WHAT THE TASK ASKS:
All that is needed is the number of lines in the records that contain the word "PBEsol", stated without anything else.
INPUT RECORDS section start
Relaxed structures: Ti2O

In Ti2O, one O atom in 9 was replaced by N, F or S. All runs used one cell of 27 atoms, in which the atoms and the lattice relaxed.

Ti2O (P-3m1), relaxed in HISS (our DFT code):
{"group": "P-3m1", "cell": {"a": 2.917, "c": 4.796}, "sites": [["O", "1a", 0, 0, 0], ["Ti", "2d", "1/3", "2/3", 0.7272]]}

N substituting for O in Ti2O (P-3m1), 1 in 9, relaxed in r2SCAN (our DFT code):
{"group": "R-3m", "cell": {"a": 8.88, "c": 14.387}, "sites": [["N", "3a", 0, 0, 0], ["O", "6c", 0, 0, 0.3335], ["O", "18f", 0, 0.3351, 0], ["Ti", "18h", 0.1096, 0.2191, 0.9134], ["Ti", "18h", 0.1106, 0.5553, 0.9103], ["Ti", "18h", 0.1111, 0.5555, 0.2437]]}

N substituting for O in Ti2O (P-3m1), 1 in 9, relaxed in PBEsol (our DFT code):
{"group": "R-3m", "cell": {"a": 8.884, "c": 14.121}, "sites": [["N", "3a", 0, 0, 0], ["O", "6c", 0, 0, 0.3334], ["O", "18f", 0, 0.3341, 0], ["Ti", "18h", 0.1096, 0.2191, 0.9149], ["Ti", "18h", 0.1106, 0.5553, 0.913], ["Ti", "18h", 0.111, 0.5555, 0.2461]]}

N substituting for O in Ti2O (P-3m1), 1 in 9, relaxed in r2SCAN+rVV10 (our DFT code):
{"group": "R-3m", "cell": {"a": 8.859, "c": 14.349}, "sites": [["N", "3a", 0, 0, 0], ["O", "6c", 0, 0, 0.3334], ["O", "18f", 0, 0.3351, 0], ["Ti", "18h", 0.1096, 0.2193, 0.9134], ["Ti", "18h", 0.1106, 0.5553, 0.9104], ["Ti", "18h", 0.1111, 0.5555, 0.2438]]}

N substituting for O in Ti2O (P-3m1), 1 in 9, relaxed in HSE06 (our DFT code):
{"group": "R-3m", "cell": {"a": 8.826, "c": 14.323}, "sites": [["N", "3a", 0, 0, 0], ["O", "6c", 0, 0, 0.3335], ["O", "18f", 0, 0.3353, 0], ["Ti", "18h", 0.1095, 0.2189, 0.9131], ["Ti", "18h", 0.1105, 0.5552, 0.9096], ["Ti", "18h", 0.1111, 0.5555, 0.2429]]}

N substituting for O in Ti2O (P-3m1), 1 in 9, relaxed in HISS (our DFT code):
{"group": "R-3m", "cell": {"a": 8.768, "c": 14.344}, "sites": [["N", "3a", 0, 0, 0], ["O", "6c", 0, 0, 0.3334], ["O", "18f", 0, 0.3356, 0], ["Ti", "18h", 0.1095, 0.219, 0.9121], ["Ti", "18h", 0.1107, 0.5553, 0.9086], ["Ti", "18h", 0.111, 0.5555, 0.242]]}

F substituting for O in Ti2O (P-3m1), 1 in 9, relaxed in r2SCAN (our DFT code):
{"group": "R-3m", "cell": {"a": 8.865, "c": 14.533}, "sites": [["F", "3a", 0, 0, 0], ["O", "6c", 0, 0, 0.3337], ["O", "18f", 0, 0.3305, 0], ["Ti", "18h", 0.1034, 0.5517, 0.5734], ["Ti", "18h", 0.1108, 0.2216, 0.2448], ["Ti", "18h", 0.1109, 0.5555, 0.2439]]}

F substituting for O in Ti2O (P-3m1), 1 in 9, relaxed in PBEsol (our DFT code):
{"group": "R-3m", "cell": {"a": 8.865, "c": 14.269}, "sites": [["F", "3a", 0, 0, 0], ["O", "6c", 0, 0, 0.3337], ["O", "18f", 0, 0.3308, 0], ["Ti", "18h", 0.1028, 0.5514, 0.5748], ["Ti", "18h", 0.1106, 0.2212, 0.2466], ["Ti", "18h", 0.1106, 0.5553, 0.2459]]}

F substituting for O in Ti2O (P-3m1), 1 in 9, relaxed in r2SCAN+rVV10 (our DFT code):
{"group": "R-3m", "cell": {"a": 8.844, "c": 14.492}, "sites": [["F", "3a", 0, 0, 0], ["O", "6c", 0, 0, 0.3337], ["O", "18f", 0, 0.3306, 0], ["Ti", "18h", 0.1036, 0.5518, 0.5736], ["Ti", "18h", 0.1108, 0.2216, 0.2449], ["Ti", "18h", 0.111, 0.5555, 0.244]]}

F substituting for O in Ti2O (P-3m1), 1 in 9, relaxed in HSE06 (our DFT code):
{"group": "R-3m", "cell": {"a": 8.819, "c": 14.463}, "sites": [["F", "3a", 0, 0, 0], ["O", "6c", 0, 0, 0.3336], ["O", "18f", 0, 0.3305, 0], ["Ti", "18h", 0.1033, 0.5517, 0.5729], ["Ti", "18h", 0.1108, 0.2215, 0.2442], ["Ti", "18h", 0.1111, 0.2222, 0.5769]]}

F substituting for O in Ti2O (P-3m1), 1 in 9, relaxed in HISS (our DFT code):
{"group": "R-3m", "cell": {"a": 8.763, "c": 14.48}, "sites": [["F", "3a", 0, 0, 0], ["O", "6c", 0, 0, 0.3337], ["O", "18f", 0, 0.3306, 0], ["Ti", "18h", 0.1039, 0.5519, 0.5723], ["Ti", "18h", 0.1108, 0.2215, 0.2433], ["Ti", "18h", 0.1111, 0.2222, 0.5762]]}

S substituting for O in Ti2O (P-3m1), 1 in 9, relaxed in r2SCAN (our DFT code):
{"group": "R-3m", "cell": {"a": 8.989, "c": 14.547}, "sites": [["O", "6c", 0, 0, 0.3347], ["O", "18f", 0, 0.3373, 0], ["S", "3a", 0, 0, 0], ["Ti", "18h", 0.0975, 0.5488, 0.5746], ["Ti", "18h", 0.1108, 0.2215, 0.2454], ["Ti", "18h", 0.1108, 0.2216, 0.5771]]}

S substituting for O in Ti2O (P-3m1), 1 in 9, relaxed in PBEsol (our DFT code):
{"group": "R-3m", "cell": {"a": 8.995, "c": 14.257}, "sites": [["O", "6c", 0, 0, 0.3344], ["O", "18f", 0, 0.3361, 0], ["S", "3a", 0, 0, 0], ["Ti", "18h", 0.0966, 0.5483, 0.5765], ["Ti", "18h", 0.1106, 0.2213, 0.2479], ["Ti", "18h", 0.1109, 0.2217, 0.5794]]}

S substituting for O in Ti2O (P-3m1), 1 in 9, relaxed in r2SCAN+rVV10 (our DFT code):
{"group": "R-3m", "cell": {"a": 8.968, "c": 14.507}, "sites": [["O", "6c", 0, 0, 0.3347], ["O", "18f", 0, 0.3372, 0], ["S", "3a", 0, 0, 0], ["Ti", "18h", 0.0974, 0.5487, 0.5746], ["Ti", "18h", 0.1107, 0.2215, 0.2455], ["Ti", "18h", 0.1108, 0.2217, 0.5772]]}

S substituting for O in Ti2O (P-3m1), 1 in 9, relaxed in HSE06 (our DFT code):
{"group": "R-3m", "cell": {"a": 8.932, "c": 14.49}, "sites": [["O", "6c", 0, 0, 0.3351], ["O", "18f", 0, 0.3372, 0], ["S", "3a", 0, 0, 0], ["Ti", "18h", 0.0981, 0.549, 0.574], ["Ti", "18h", 0.1108, 0.2215, 0.5765], ["Ti", "18h", 0.1108, 0.2216, 0.2448]]}

S substituting for O in Ti2O (P-3m1), 1 in 9, relaxed in HISS (our DFT code):
{"group": "R-3m", "cell": {"a": 8.874, "c": 14.511}, "sites": [["O", "6c", 0, 0, 0.3353], ["O", "18f", 0, 0.3376, 0], ["S", "3a", 0, 0, 0], ["Ti", "18h", 0.0987, 0.5494, 0.5733], ["Ti", "18h", 0.1108, 0.2216, 0.5755], ["Ti", "18h", 0.1109, 0.2217, 0.2438]]}

S substituting for O in Ti2O (P-3m1), 1 in 9, relaxed in LDA (CP2K):
{"group": "R-3m", "cell": {"a": 8.919, "c": 14.098}, "sites": [["O", "6c", 0, 0, 0.3345], ["O", "18f", 0, 0.336, 0], ["S", "3a", 0, 0, 0], ["Ti", "18h", 0.0962, 0.5481, 0.5767], ["Ti", "18h", 0.1106, 0.2211, 0.2481], ["Ti", "18h", 0.1109, 0.2217, 0.5796]]}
INPUT RECORDS section end
SOLUTION TO THIS PROBLEM:
3